She met my grandfather Con Shea when she was working in a Turners Falls bakery. He had a sweet tooth, in the great Shea tradition and young Mary Bourdeau perhaps won his heart with chocolate eclairs. She certainly never abandoned the pastry production. Throughout their man years of marriage, she would rise before dawn and bake two apple pies for her tribe.
She had four children, as I mentioned, Gertrude, Robert, Bernard (my dad) and David, who died before his first birthday from milk that had gone off. Gert remembers the little white coffin that held her brother David sitting in their K Street apartment living room, a terrible sight that almost sunk my gram into the pits of depression.
Raised in French Canada, my gram grew up speaking Quebecois. Because her family was poor, she abandoned her schooling at 14 but never gave up education. She was a ferocious reader and taught herself English in America by reading texts aloud to herself or anyone in sight. In a family of staunch Democrats, much of what she read was political commentary, a custom that my father carried on throughout his life. In fact, I never associated my family with fiction as a child, although we had a lot of novels (all of Dickens' works in a brown leather hardback volumes) my dad's prized books were biographies of Adlai Stevenson and folks of that ilk.
Anyway, apart from being a very loving gram and great cook, my gram used to make rag rugs, great circular works of colorful artistry that dominated our living room floor for as long as I can remember. The process of fashioning a rag rug was of course a mystery to me and my siblings. As the final product seemed so professional and impeccably well made, for all we knew, it could have come off an industrial loom.

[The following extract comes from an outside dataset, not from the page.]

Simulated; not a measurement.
{"formula": "AgCuZnSiTe4", "space_group": "I-4", "property": "dielectric response", "method": {"name": "r²SCAN perturbation theory for the field, and r²SCAN+rVV10 finite displacements for the vibrations, at 0 K", "program": "dft"}, "notes": ["In our tests on crystals that have gaps under 1.5 eV and no Pb or Bi, the electronic permittivity was up to 40% off.", "Our six compounds of Cu had electronic permittivities 15 to 38% too high.", "The indices and the reflectance, at normal incidence, hold well below the gap and above the vibrations, and the polarisability is by Clausius and Mossotti's relation. A single permittivity is a mean over directions, and the single index and the reflectance follow from the mean electronic permittivity. The principal indices are listed lowest first, and the birefringence is their spread.", "Tensors have x along a and y in the plane of a and b, and a Born tensor is that of the atom at its site's listed position, with a row for each direction of the field.", "The listed frequencies are harmonic, at Γ and transverse, with each degenerate set given once. Stability away from Γ wasn't calculated.", "The static permittivity is for a cell that keeps its shape, so it leaves out any part from a piezoelectric strain.", "The remaining notes are on the crystal's structure and ground state.", "The ground state's two gaps alone don't show whether spin–orbit coupling has inverted the bands.", "r²SCAN+rVV10 puts Cu's and Ag's filled d levels too high, so such a compound's gap is typically 0.6 to 1.1 eV too narrow, and can close.", "With spin–orbit coupling a gap in r²SCAN+rVV10 is usually too narrow, unless the bands are inverted, so it needn't be nearer the real one than the gap without."], "caution": "Some of these results are doubtful; see the notes after them.", "structure": {"cell": {"a": 6.038, "c": 12.176}, "sites": [["Ag", "2a", 0, 0, 0], ["Cu", "2b", 0, 0, 0.5], ["Zn", "2c", 0, 0.5, 0.25], ["Si", "2d", 0, 0.5, 0.75], ["Te", "8g", 0.228, 0.2461, 0.6266]], "relaxed_in": "r²SCAN+rVV10", "starting_structure": "a calculated one from the Open Quantum Materials Database"}, "values": {"static_permittivity": 12.7, "electronic_permittivity": 10.7, "ionic_permittivity": 1.93, "refractive_index": 3.27, "principal_refractive_indices": [3.243, 3.243, 3.334], "birefringence": 0.09, "reflectance_below_the_gap": 0.283, "electronic_polarisability_Å3_per_formula_unit": 40.5, "static_permittivity_tensor": [[12.9, 0, 0], [0, 12.9, 0], [0, 0, 12.1]], "electronic_permittivity_tensor": [[10.5, 0, 0], [0, 10.5, 0], [0, 0, 11.1]], "born_charges_e": [{"site": "Ag", "mean": 0.96, "tensor": [[0.98, -0.13, 0], [0.13, 0.98, 0], [0, 0, 0.93]]}, {"site": "Cu", "mean": 0.79, "tensor": [[0.8, 0.21, 0], [-0.21, 0.8, 0], [0, 0, 0.76]]}, {"site": "Zn", "mean": 2.24, "tensor": [[2.58, 0.06, 0], [-0.06, 2.58, 0], [0, 0, 1.57]]}, {"site": "Si", "mean": 2.31, "tensor": [[2.41, -0.03, 0], [0.03, 2.41, 0], [0, 0, 2.1]]}, {"site": "Te", "mean": -1.57, "tensor": [[-1.73, 0.78, 0], [0.83, -1.66, -0.04], [0.11, -0.04, -1.34]]}], "infrared_active_frequencies_cm-1": [41, 53, 76, 80, 137, 137, 158, 172, 173, 187, 321, 345], "permittivity_that_each_adds": [0.03, 0.01, 0.11, 0.01, 0.09, 0.33, 0.57, 0.2, 0.07, 0.02, 0.36, 0.13], "other_optical_frequencies_cm-1": [131, 137, 150], "highest_polar_longitudinal_frequency_cm-1": 351}, "ground_state": {"method": "r²SCAN+rVV10", "program": "dft", "energy_above_hull_meV_per_atom": 28, "magnetic_order": "none"}, "notes_on_the_results": {"notes": ["The least direct gap is only 0.46 eV in r²SCAN, whose gaps are usually too narrow, so the electronic permittivity and the figures that follow from it may be too large. In our tests r²SCAN's ε∞ was 7% above measurement in GaAs, but 29% in Cu₂O, whose band edge has d states.", "Of the 1.93 that the ions add to the mean permittivity, 0.57 comes from the vibration at 158 cm⁻¹ (kinetic energy 43% Zn, 42% Te and 10% Ag), 0.36 from that at 321 cm⁻¹ (89% Si and 10% Te) and 0.33 from that at 137 cm⁻¹ (36% Ag, 32% Te, 21% Zn and 10% Cu). The lowest vibration that adds 0.1 or more is at 76 cm⁻¹ (55% Te, 24% Cu and 13% Ag), and adds 0.11. The polar vibrations' mean frequency, weighted by what each adds and taken over inverse squares, is 154 cm⁻¹. That leaves out those under 76 cm⁻¹, which together add only 0.03.", "The lowest optical vibration's kinetic energy is 51% Te, 27% Ag and 17% Zn, and the highest one's 88% Si.", "Spin–orbit coupling may invert the bands, and these values, which leave it out, could then be far off."], "on_the_method": {"known_error": "In our tests against measurements, in r²SCAN, electronic permittivities over 5, in transition metals' compounds, were typically 16% too high (12 crystals), and static ones under 20 in those compounds were 13% off (10, mostly measured at room temperature)."}}, "run_times": {"this_property": ["r²SCAN+rVV10 finite-difference Γ-point phonons with their ground state (8 atoms, 200 k-points): 1.8 min on 16 vCPUs (AMD EPYC).", "r²SCAN DFPT permittivity and Born charges with their ground state (8 atoms, 200 k-points, further k-points of its own for the field's response): 10 min on 16 vCPUs (Intel Xeon).", "Together these used 3.2 vCPU-hours."]}}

But no, it was a painstakingly precise process of hook and material that Gram would put together with whatever scraps she could get ahold of. Ever practical, there was a dark overall color so as not to bear too much testimony to the muddy tromping of five growing kids living across from a very inviting and forested gully.
The new movie Moonrise Kingdom, set in 1960s New England, features a massive home whose polished wooden floors are adorned with a massive rag rug, nearly as colorful as my gram's creations but green in hue. Upon spotting the rag rug in that darkened cinema, I was transported home to 9 Oakman Street, in Western New England. It was a most agreeable journey in my mind. Sometimes these trips are the best.